Sorting through all that is difficult for a viewer with a god's-eye view of the proceedings; it's downright impossible for the characters caught up in the drama. A search for truth is a more complicated and more demanding quest than most people are prepared for. Chandra, for one, is clearly struggling with the demands of the case. She's stressed over her opening statement; she's terrified by the mortician; worst of all, maybe, is the fact that she believes in Naz's innocence. "That ain't important," replies the jailhouse prisoner-king Freddy (Michael K. Williams). "Only a new lawyer wouldn't know that."

The only one equipped for all this, it seems, is Stone, who finally gets relief for his eczema thanks to a Chinese doctor's mysterious powder. He moves through this episode like a shark in the background, zeroing in on Andrea's shady stepdad and throwing out advice to Chandra on matters of jury selection ("no sailors") and opening statements. Grubby, shady, solitary, consumed by an almost monkish passion for his often perverse work, Stone is exactly the sort of guy you want in your corner if you ever end up in Naz's shoes—and exactly the sort of guy you would never want to be.

"I broke up with my boyfriend," Chandra confides to Stone in a drunken conversation while they're discussing jury selection.

"Oh," Stone replies, brought up short but only for a microsecond. "Fuck that, who cares? This is important." And he might be an asshole, but he's not wrong—when the act of finding the right facts is a matter of life and death, who cares how you feel?

**TO DO**
According to the passage about Chandra, Stone and Naz's case, what finally gives Stone relief for his eczema?

**AVAILABLE DATA**
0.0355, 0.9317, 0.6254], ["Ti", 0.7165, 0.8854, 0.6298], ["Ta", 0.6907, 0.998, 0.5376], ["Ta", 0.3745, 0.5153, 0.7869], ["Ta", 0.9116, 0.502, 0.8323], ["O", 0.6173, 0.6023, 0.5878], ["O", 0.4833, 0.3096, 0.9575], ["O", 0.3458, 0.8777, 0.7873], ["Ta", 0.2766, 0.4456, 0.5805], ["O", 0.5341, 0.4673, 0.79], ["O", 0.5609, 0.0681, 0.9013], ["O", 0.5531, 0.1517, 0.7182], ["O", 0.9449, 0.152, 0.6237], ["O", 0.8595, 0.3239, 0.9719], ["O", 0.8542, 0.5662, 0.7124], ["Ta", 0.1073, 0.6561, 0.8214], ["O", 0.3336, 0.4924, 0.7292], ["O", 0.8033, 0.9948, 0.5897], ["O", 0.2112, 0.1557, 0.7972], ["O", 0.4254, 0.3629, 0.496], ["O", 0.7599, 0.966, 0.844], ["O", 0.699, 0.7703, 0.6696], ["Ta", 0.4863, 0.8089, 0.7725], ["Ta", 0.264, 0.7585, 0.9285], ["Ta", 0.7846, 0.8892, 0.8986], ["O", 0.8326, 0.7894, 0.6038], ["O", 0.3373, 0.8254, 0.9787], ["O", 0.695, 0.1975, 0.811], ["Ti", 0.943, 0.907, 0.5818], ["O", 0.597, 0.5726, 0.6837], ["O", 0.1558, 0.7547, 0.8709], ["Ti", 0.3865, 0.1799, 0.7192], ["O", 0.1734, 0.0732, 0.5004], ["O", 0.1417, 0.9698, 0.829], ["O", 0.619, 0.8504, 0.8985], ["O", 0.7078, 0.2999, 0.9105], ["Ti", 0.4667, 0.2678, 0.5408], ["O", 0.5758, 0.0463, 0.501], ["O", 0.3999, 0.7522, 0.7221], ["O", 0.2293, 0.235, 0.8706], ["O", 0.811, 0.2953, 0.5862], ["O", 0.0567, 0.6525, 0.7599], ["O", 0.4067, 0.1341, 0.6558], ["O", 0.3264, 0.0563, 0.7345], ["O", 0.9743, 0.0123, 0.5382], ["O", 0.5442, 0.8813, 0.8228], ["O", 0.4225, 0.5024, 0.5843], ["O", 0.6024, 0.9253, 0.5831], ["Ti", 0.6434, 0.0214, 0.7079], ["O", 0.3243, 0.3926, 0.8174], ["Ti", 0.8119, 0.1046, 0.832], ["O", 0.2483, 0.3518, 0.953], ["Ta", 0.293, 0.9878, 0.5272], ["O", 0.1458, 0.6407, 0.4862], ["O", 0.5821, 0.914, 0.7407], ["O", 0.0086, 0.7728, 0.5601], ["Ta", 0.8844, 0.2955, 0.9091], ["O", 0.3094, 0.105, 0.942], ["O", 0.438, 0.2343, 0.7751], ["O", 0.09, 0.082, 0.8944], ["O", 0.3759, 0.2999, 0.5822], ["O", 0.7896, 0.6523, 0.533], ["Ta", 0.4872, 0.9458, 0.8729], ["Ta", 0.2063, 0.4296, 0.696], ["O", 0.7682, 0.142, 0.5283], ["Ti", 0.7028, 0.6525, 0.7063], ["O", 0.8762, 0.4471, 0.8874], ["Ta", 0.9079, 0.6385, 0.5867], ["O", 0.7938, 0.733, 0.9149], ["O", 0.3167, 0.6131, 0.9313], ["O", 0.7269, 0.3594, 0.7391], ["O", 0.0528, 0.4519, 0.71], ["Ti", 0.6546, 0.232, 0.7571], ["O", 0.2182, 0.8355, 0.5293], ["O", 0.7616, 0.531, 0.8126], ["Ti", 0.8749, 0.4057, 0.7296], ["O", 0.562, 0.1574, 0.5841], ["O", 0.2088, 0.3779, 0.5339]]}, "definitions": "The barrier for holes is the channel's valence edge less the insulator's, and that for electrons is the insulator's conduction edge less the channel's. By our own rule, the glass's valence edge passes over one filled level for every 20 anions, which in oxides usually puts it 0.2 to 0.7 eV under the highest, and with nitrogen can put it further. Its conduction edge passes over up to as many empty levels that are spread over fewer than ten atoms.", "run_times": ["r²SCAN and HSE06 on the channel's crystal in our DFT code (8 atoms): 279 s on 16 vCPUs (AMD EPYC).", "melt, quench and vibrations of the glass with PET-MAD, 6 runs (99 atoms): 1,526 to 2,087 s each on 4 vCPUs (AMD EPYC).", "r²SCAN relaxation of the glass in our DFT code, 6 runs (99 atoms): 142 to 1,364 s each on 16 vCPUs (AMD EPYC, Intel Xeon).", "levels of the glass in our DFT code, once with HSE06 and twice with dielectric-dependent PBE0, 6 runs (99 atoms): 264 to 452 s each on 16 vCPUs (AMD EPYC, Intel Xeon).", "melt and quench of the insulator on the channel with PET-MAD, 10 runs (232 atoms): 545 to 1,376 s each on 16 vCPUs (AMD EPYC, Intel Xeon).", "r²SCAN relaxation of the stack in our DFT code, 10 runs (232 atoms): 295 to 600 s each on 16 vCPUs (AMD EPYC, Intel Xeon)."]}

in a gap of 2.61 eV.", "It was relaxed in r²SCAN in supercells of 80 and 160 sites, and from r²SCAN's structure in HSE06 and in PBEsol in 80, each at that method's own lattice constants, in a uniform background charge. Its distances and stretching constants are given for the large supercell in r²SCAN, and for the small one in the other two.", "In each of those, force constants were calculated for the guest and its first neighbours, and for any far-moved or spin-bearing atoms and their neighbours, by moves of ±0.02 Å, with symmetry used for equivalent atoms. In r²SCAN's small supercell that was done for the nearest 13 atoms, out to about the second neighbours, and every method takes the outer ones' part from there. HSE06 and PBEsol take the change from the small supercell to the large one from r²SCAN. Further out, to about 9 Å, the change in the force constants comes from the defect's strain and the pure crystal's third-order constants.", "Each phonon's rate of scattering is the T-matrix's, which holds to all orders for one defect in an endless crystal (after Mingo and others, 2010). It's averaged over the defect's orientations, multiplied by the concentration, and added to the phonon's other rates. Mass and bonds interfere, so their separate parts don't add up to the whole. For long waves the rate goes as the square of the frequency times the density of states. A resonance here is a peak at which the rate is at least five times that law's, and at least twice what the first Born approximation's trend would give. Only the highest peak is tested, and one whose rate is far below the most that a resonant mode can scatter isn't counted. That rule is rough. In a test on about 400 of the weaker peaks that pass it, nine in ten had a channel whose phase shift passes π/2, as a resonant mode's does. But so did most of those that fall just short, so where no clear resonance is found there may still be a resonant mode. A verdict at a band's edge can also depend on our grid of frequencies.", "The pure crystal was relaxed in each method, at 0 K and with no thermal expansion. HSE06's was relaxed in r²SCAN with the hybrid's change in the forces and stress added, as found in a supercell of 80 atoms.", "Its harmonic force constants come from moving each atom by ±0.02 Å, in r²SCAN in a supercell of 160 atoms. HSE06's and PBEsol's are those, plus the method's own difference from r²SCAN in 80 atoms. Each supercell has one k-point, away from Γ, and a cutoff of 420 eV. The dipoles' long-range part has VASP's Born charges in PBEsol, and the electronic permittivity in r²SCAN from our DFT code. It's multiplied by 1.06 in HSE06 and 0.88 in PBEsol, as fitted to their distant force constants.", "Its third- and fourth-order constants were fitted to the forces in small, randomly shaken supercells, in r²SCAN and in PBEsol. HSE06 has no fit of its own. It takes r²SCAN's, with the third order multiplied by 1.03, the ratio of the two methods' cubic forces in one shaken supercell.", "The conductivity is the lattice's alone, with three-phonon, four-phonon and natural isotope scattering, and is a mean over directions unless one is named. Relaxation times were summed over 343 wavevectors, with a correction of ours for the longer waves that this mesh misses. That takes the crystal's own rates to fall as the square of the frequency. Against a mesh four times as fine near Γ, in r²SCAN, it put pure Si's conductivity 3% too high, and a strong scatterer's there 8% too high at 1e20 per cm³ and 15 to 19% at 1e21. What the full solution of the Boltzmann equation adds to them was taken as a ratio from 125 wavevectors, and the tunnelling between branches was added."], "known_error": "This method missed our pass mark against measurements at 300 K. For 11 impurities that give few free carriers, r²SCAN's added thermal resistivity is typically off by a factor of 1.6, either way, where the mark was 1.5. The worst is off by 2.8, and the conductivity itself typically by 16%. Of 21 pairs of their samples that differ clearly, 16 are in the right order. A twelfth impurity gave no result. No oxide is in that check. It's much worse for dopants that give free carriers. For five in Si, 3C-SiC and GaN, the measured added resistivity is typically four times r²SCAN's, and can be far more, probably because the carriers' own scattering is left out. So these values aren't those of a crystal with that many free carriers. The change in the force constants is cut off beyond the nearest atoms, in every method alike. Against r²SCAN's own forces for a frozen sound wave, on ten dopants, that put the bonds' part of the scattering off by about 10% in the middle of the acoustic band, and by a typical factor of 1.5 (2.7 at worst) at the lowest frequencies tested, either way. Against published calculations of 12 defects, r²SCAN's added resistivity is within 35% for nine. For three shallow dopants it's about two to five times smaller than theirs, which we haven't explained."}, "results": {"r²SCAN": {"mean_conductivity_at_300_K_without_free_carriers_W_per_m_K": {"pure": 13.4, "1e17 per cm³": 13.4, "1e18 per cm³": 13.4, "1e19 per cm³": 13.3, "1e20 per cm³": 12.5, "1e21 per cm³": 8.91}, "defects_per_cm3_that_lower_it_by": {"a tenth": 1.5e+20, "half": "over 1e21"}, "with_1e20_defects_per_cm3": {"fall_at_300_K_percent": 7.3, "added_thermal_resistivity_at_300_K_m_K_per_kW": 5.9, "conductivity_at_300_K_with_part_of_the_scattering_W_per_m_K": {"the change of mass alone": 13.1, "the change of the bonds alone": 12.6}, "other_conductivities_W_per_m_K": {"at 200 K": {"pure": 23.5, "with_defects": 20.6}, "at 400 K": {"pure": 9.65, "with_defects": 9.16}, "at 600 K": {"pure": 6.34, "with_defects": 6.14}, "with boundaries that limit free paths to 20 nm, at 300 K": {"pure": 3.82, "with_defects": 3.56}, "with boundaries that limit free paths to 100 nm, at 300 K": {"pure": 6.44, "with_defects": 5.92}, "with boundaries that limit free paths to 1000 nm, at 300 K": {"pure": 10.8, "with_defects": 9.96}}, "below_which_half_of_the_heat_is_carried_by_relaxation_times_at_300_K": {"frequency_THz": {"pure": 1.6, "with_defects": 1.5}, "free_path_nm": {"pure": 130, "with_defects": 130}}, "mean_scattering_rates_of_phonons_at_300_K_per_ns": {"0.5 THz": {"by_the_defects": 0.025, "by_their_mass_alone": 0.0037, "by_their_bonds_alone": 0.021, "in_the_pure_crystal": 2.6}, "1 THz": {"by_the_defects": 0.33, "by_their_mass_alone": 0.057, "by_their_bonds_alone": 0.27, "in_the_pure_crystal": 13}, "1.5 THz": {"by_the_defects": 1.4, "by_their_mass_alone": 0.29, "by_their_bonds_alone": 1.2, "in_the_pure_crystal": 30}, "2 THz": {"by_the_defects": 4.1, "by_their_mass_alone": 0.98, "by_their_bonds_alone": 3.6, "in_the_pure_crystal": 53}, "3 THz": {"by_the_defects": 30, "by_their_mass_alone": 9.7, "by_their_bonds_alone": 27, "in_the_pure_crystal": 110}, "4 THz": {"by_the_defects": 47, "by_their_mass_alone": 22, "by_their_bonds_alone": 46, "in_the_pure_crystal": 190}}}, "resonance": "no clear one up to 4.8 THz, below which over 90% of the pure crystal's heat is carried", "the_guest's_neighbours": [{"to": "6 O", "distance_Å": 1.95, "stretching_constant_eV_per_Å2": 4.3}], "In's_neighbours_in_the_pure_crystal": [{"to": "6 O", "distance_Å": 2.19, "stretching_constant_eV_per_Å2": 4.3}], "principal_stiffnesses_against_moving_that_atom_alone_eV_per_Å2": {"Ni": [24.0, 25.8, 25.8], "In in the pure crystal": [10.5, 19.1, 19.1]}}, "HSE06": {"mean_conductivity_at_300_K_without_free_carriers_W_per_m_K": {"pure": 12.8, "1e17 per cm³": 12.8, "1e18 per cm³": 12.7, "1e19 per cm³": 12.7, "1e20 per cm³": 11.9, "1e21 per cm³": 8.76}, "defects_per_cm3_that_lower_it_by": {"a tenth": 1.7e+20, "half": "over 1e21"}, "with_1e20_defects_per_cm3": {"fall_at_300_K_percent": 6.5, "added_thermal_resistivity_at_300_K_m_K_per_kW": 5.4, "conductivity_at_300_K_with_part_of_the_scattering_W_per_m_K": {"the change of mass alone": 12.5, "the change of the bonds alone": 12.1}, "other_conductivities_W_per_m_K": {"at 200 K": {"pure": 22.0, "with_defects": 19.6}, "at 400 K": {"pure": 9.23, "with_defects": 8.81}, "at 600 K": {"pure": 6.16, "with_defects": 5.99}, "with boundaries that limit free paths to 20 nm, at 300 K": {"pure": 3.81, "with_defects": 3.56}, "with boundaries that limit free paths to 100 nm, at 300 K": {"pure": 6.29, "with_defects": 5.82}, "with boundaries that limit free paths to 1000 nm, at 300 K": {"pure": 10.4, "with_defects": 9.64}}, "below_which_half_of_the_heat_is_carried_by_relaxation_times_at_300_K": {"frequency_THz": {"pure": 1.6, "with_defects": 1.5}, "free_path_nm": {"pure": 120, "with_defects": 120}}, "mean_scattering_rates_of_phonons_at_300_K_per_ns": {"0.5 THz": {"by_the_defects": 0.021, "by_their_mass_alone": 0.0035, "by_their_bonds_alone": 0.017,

**YOUR SOLUTION**
A Chinese doctor's mysterious powder.